Assuming the goods aren't time-sensitive, then it's just a normal investment. You get a larger reward, but it happens further in the future. Perhaps investors could buy the goods (or make a loan) after they leave the shore, sell them when they get back, and pocket the difference.
Sort of. It's not that simple. You can't just compare the rewards. You also need to compare the time element, because it limits how many rewards you can get.
For an illustration of how dramatic this can be, consider that a major factor of Apples success, for example, is that their inventory turnover has skyrocketed - to more than 60 times a year as of 2012, compared to ~36 times a year for Dell (inventory turnover was one of the things Dell used to be famous for) or about 15 times a year for RIM.
In other words in 2012, for every $1m of capital locked up in in inventory at any one time, if Apple had 10% margin before considering capital costs for the inventory, they'd make $100k per turnover, for $6m, while RIM would have made $1.5m.
That capital is not free - you're either facing borrowing costs or inability to invest it elsewhere.
(of course the shipping is clearly not the only thing affecting inventory turnover)
> Perhaps investors could buy the goods (or make a loan) after they leave the shore, sell them when they get back, and pocket the difference.
Banks have had revolving credit facilities to handle this kind of thing pretty much as long as banks have existed.
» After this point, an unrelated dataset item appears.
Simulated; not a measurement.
{"formula": "Sn2Nb2O7", "space_group": "C2/m", "property": "Bader charges", "method": {"name": "r²SCAN, with Bader's analysis of the density", "program": "our DFT code", "known_error": "In our tests on over 100 crystals, our DFT code's and VASP's mean charges of an element differed by 0.01 e in the median, and by about 0.3 e at most, in perchlorates, where our DFT code's match a calculation with all the electrons."}, "notes": ["Sites are numbered by element in the order of the structure's list, and are given only where an element's atoms differ by 0.05 e or more.", "A Bader charge is not an oxidation state: in a salt it's usually smaller, and in an alloy it also counts how the atoms share the space.", "Our own script averages the atoms' charges, and gives any maximum of the density on a bond between two like atoms of a non-metal or metalloid to those atoms.", "The values leave out spin–orbit coupling.", "The remaining notes are on the crystal's structure and ground state.", "The gap in r²SCAN is typically 20 to 30% too narrow, by our tests."], "structure": {"cell": {"a": 8.043, "b": 7.209, "c": 5.433, "beta": 93.94}, "sites": [["Sn", "4g", 0, 0.2641, 0], ["Nb", "4i", 0.2417, 0, 0.5007], ["O", "2c", 0, 0, 0.5], ["O", "4i", 0.3871, 0, 0.7972], ["O", "8j", 0.1977, 0.3111, 0.7021]], "relaxed_in": "r²SCAN", "starting_structure": "a calculated one from the Alexandria database"}, "values": {"mean_charges_e": {"Sn": 1.49, "Nb": 2.77, "O": -1.22}, "charges_of_unlike_sites_e": {"O1": -1.22, "O2": -1.25, "O3": -1.2}, "mean_basin_volumes_Å3": {"Sn": 20.0, "Nb": 10.2, "O": 13.8}}, "ground_state": {"method": "r²SCAN", "program": "our DFT code", "energy_above_hull_meV_per_atom": 100, "magnetic_order": "none"}, "run_times": {"this_property": ["Our DFT code, r²SCAN single point with Bader charges (11 atoms, 250 k-points): 18 s on 4 vCPUs (AMD EPYC)."]}}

This changes the numbers but not the overall principle.
To be clear: It is likely that there can be savings to make this way - I'm not disputing that.
E.g. there's already at least one cargo ship that uses a kite to save fuel costs by relying on wind ( http://en.wikipedia.org/wiki/SkySails ). Clearly that's one thing that might make it profitable to making smart decisions about routes that maximize fuel savings even if that may slow down the delivery.
My point is just that it isn't sufficient to look at the savings for a single shipment - you also need to consider that the shipment will tie up substantial capital, and that has a cost per day too, whether in credit costs or in reduced ability to turn over inventory, and that will create very real limitations on how much you can slow down ships and still see benefits.
How about an automated factory ship? It not only transports goods, it makes them, and delivers them to the place where they are most needed. Automated ships around the world could then do resupply.
Or what about fish farming that works more like cattle grazing: a boat that moves a net of fish around to searching for food and nutrients before returning to land for harvest.
>How about an automated factory ship? It not only transports goods, it makes them, and delivers them to the place where they are most needed. Automated ships around the world could then do resupply.
Sounds crazy, but this has sort of been proposed with seasteading. Taking boats or building in international waters so they don't have to deal with local regulations. For example there was a boat off the coast of California where immigrants could go to work until they could get into the US legally. Or boats that perform abortions outside of places where they are illegal. It's not so much of a stretch that this could be done for manufacturing.